ACTION ITEM - In this exercise, every entry is to be copied exactly.

INPUT DATA -

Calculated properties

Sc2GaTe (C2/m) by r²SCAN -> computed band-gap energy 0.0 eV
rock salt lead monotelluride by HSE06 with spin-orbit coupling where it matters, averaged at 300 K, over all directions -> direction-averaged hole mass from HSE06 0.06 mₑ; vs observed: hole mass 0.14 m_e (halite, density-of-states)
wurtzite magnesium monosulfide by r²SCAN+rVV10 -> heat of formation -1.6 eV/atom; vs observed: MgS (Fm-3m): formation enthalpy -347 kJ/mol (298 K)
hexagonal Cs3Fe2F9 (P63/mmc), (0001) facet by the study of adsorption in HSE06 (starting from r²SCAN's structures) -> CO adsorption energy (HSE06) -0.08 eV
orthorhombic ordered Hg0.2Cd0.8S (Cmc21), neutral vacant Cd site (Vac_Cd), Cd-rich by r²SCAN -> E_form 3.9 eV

REPLY TO THE TASK -
Calculated properties

Sc2GaTe (C2/m) by r²SCAN -> computed band-gap energy 0.0 eV
rock salt lead monotelluride by HSE06 with spin-orbit coupling where it matters, averaged at 300 K, over all directions -> direction-averaged hole mass from HSE06 0.06 mₑ; vs observed: hole mass 0.14 m_e (halite, density-of-states)
wurtzite magnesium monosulfide by r²SCAN+rVV10 -> heat of formation -1.6 eV/atom; vs observed: MgS (Fm-3m): formation enthalpy -347 kJ/mol (298 K)
hexagonal Cs3Fe2F9 (P63/mmc), (0001) facet by the study of adsorption in HSE06 (starting from r²SCAN's structures) -> CO adsorption energy (HSE06) -0.08 eV
orthorhombic ordered Hg0.2Cd0.8S (Cmc21), neutral vacant Cd site (Vac_Cd), Cd-rich by r²SCAN -> E_form 3.9 eV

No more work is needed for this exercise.